PASC’s chair Bernard Jenkins sums up the Coalitions tasks. 'What exactly is being done to implement this reform? What objectives are being set? What organisational changes are being made? How is the process being led? How lessons learned are being shared across departments. Is the civil service workforce engaged in the process of change? What will be the outcome in say three years’ time? The overall conclusion is stark.
Unless government can develop and implement a comprehensive plan for cross-departmental reform in Whitehall, the Government's wider ambitions will fail. As our report points out, we know that the Prime Minister’s Director of Strategy, Steve Hilton, and others at senior levels in the Government, are exasperated by lack of progress and are apparently appalled by the ‘custom and practice’ of Whitehall…. The report also highlights the lack of specialist expertise and other key skills, institutional inertia and complacency which justify the Prime Minister's complaint about "the enemies of enterprise" within Whitehall (which so enraged the Cabinet Secretary)'.

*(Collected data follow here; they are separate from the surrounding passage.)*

Properties predicted by machine learning (not first-principles results):

monolayer HfSe2 on HfSiS by ML-r²SCAN+rVV10 => work per unit area to rigidly separate the interface 0.27 J/m²
single-layer PtS2/TiC (100) by ML-r²SCAN+rVV10 => work per unit area to rigidly separate the interface 0.69 J/m²
single-layer PdS2/NiSi2 (111) by ML-r²SCAN+rVV10 => work per unit area to rigidly separate the interface 1.06 J/m²
single-layer ZrNCl/WSi2 (110) by ML-r²SCAN+rVV10 => work per unit area to rigidly separate the interface 0.38 J/m²
single-layer GaTe/MoSi2 (110) by ML-r²SCAN+rVV10 => work per unit area to rigidly separate the interface 0.81 J/m²
single-layer α-In2Se3 (octahedral In down)/Ta2Se by ML-r²SCAN+rVV10 => work per unit area to rigidly separate the interface 0.41 J/m²
single-layer SnSe/NbS2 by ML-r²SCAN+rVV10 => work per unit area to rigidly separate the interface 0.49 J/m²
monolayer GaTe on Rh(111) by ML-r²SCAN+rVV10 => work per unit area to rigidly separate the interface 1.46 J/m²
single-layer BiOI/PdBi2 by ML-r²SCAN+rVV10 => work per unit area to rigidly separate the interface 0.29 J/m²
single-layer PtTe2/Nb (110) by ML-r²SCAN+rVV10 => work per unit area to rigidly separate the interface 2.02 J/m²
single-layer ZrSe2/Nb2CS2 by ML-r²SCAN+rVV10 => work per unit area to rigidly separate the interface 0.27 J/m²
monolayer BiOCl on Mg(0001) by ML-r²SCAN+rVV10 => work per unit area to rigidly separate the interface 0.33 J/m²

Values estimated by a neural network for known or invented materials (not first-principles results):

ML-r2SCAN+rVV10 run on KCaLaBr6 (space group #163), Ca/La site exchange, charge: 0 finished: site-exchange energy for two neighboring atoms = 0.35 eV
ML-r2SCAN+rVV10 run on film of bcc W(100) on SrH2(001) (remark: this method failed a lab check) finished: interfacial work of separation = 2.01 J/m²
ML-r2SCAN, quasi-harmonic to first order run on YPt12 (space group #225) finished: αV/3 at 300 K (r2SCAN) = 8.8 ppm/K
ML-r2SCAN run on BiCdInS4 (space group #74) finished: incompressibility = 67 GPa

Predictions of a model fitted to DFT for real and hypothetical materials (not simulated directly)

We ran ML-r2SCAN+rVV10 on MgSb4Te4 (space group R3m) and found that its electron effective mass is 0.249 m_e.
When Sc2In4WO12 (space group R-3) is calculated with ML-HSE06, the electronic permittivity is 4.45.
We ran ML-BEEF-vdW, on RPBE's structures on a (3 1 1) slab of fcc Cu and found that its adsorption energy of COOH by BEEF-vdW is -0.44 eV.
We ran ML-r2SCAN on amorphous As63Sc37 oxide (remark: a learned potential made the glass) and found that its formation energy is -2.47 eV/atom.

Francis Maude seems content that he is 'doing stuff.' So far nothing works. The best evidence is in the Health Committee's report proving that trying to redesign the engine while the car is running in top gear is impossible. The reform of residential home inspections cut visits by 70%. Having heard all this before from other Governments it's difficult to suppress a yawn. David Blunkett talked of the 'rubber levers' of power. Politicians decide. The levers are pulled and nothing changes. John Prescott accepts his share of the blame for FiRe exchange debacles but fairly complains that the civil servant responsible forgot to tell him that costs had soared from £100 million to £400 million. Subsequently the Civil Servant was promoted.
PASC has come up with a pious range of recommendations. The Cabinet Office should take on a much stronger coordinating role and should provide vigorous leadership to ensure that every department of state is leading and implementing change effectively. We don't say how. We have heard it all before. We also call for a 'world class centre of Government headed by someone with the authority to insist on delivery across the Civil Service'. Who?

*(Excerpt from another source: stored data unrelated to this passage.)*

Crystal	Symmetry	Functional	Result
La2CuGe	Amm2	ML-r2SCAN meta-GGA	plasma energy ħω_p 2.13 eV
Ti6VGa	Pm-3	ML-r2SCAN meta-GGA	plasma energy ħω_p 2.14 eV
Ga<sub>3</sub>Y<sub>9</sub>C<sub>2</sub>	P-3m1	ML-r2SCAN meta-GGA	plasma energy ħω_p 2.02 eV
ScTiPd6	P4/mmm	ML-r2SCAN meta-GGA	plasma energy ħω_p 3.63 eV
Sr<sub>2</sub>TaAs<sub>2</sub>WN	C2/m	ML-r2SCAN meta-GGA	plasma energy ħω_p 2.33 eV
Y<sub>2</sub>Pt<sub>3</sub>OSn<sub>4</sub>	P-4m2	ML-r2SCAN meta-GGA	plasma energy ħω_p 4.04 eV
Au<sub>3</sub>CuSc<sub>3</sub>	Imm2	ML-r2SCAN meta-GGA	plasma energy ħω_p 3.55 eV
FeZrP	Pnma	ML-r2SCAN meta-GGA	plasma energy ħω_p 1.96 eV
ZnCaC<sub>4</sub>	P6/mmm	ML-r²SCAN+rVV10	plasma energy ħω_p 5.20 eV
OsCrTlO<sub>6</sub>	P312	ML-r2SCAN meta-GGA	plasma energy ħω_p 1.15 eV
AuNiBaP	P4/nmm	ML-r2SCAN meta-GGA	plasma energy ħω_p 4.34 eV
Sc<sub>6</sub>CS<sub>2</sub>	P2<sub>1</sub>/c	ML-r²SCAN, from the Fermi surface	direction-averaged plasma frequency 1.64 eV
Pt<sub>2</sub>Ni<sub>5</sub>Sb	Fmmm	ML-r2SCAN meta-GGA	plasma energy ħω_p 3.78 eV
Pd<sub>2</sub>YSr<sub>2</sub>	P-6	ML-r2SCAN meta-GGA	plasma energy ħω_p 2.30 eV
La4AlIn3Au10	P1	ML-r2SCAN meta-GGA	plasma energy ħω_p 3.00 eV
In<sub>3</sub>Rh	Cmcm	ML-r2SCAN meta-GGA	plasma energy ħω_p 4.45 eV
Mg4CrTe2Se	P2/m	ML-r²SCAN+rVV10	plasma energy ħω_p 2.05 eV
Zn<sub>2</sub>AuMg	P6<sub>3</sub>mc	ML-r2SCAN meta-GGA	plasma energy ħω_p 6.55 eV
MnNiFeV	Pmmm	ML-r2SCAN meta-GGA	plasma energy ħω_p 4.55 eV
W<sub>2</sub>Ni<sub>2</sub>Fe<sub>21</sub>C<sub>8</sub>	Pm-3m	ML-r2SCAN meta-GGA	plasma energy ħω_p 2.10 eV
Pt<sub>4</sub>TiRhMn	P1	ML-r2SCAN meta-GGA	plasma energy ħω_p 2.88 eV
Rh<sub>11</sub>Pt<sub>8</sub>RuCr<sub>2</sub>Y	C2/m	ML-r2SCAN meta-GGA	plasma energy ħω_p 3.53 eV
Zr<sub>3</sub>CSe<sub>3</sub>	P2<sub>1</sub>/m	ML-r2SCAN meta-GGA	plasma energy ħω_p 2.19 eV
GaCu	Pm-3m	ML-r²SCAN+rVV10, from the Fermi surface	direction-averaged plasma frequency 9.01 eV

PASC fairly concludes. "Change must be driven: it will not just happen. That is how large companies implement change, or change fails'. That is where the Committee is united. We divided on whether the planned changes are desirable. On the planned wrecking of the NHS my money is firmly on inertia to win the day. And a good thing too.
Traditionally, the Civil Service has had three core capabilities: advice to Ministers on policy and legislation; management of public services; and, supervision of public bodies. The reform agenda demands a fourth capability: the ability to engage with voluntary and private sector organisations to contract and commission public services. People in Whitehall with that capability could almost be counted on one hand. A conscious development programme here is essential. What concerns us is that in some cases, without a coherent plan, Departments are not identifying the roles and capabilities required. So savings programmes are throwing out the good with the bad.
PASC report continues: "Our message to Francis Maude is that he must take a lead on the process of Civil Service reform – and he must have the authority from the Cabinet to take the lead - or the Government’s reform programme will fail. However, Francis told us that the last thing the government needs is a new plan or blueprint and that he prefers “doing stuff”.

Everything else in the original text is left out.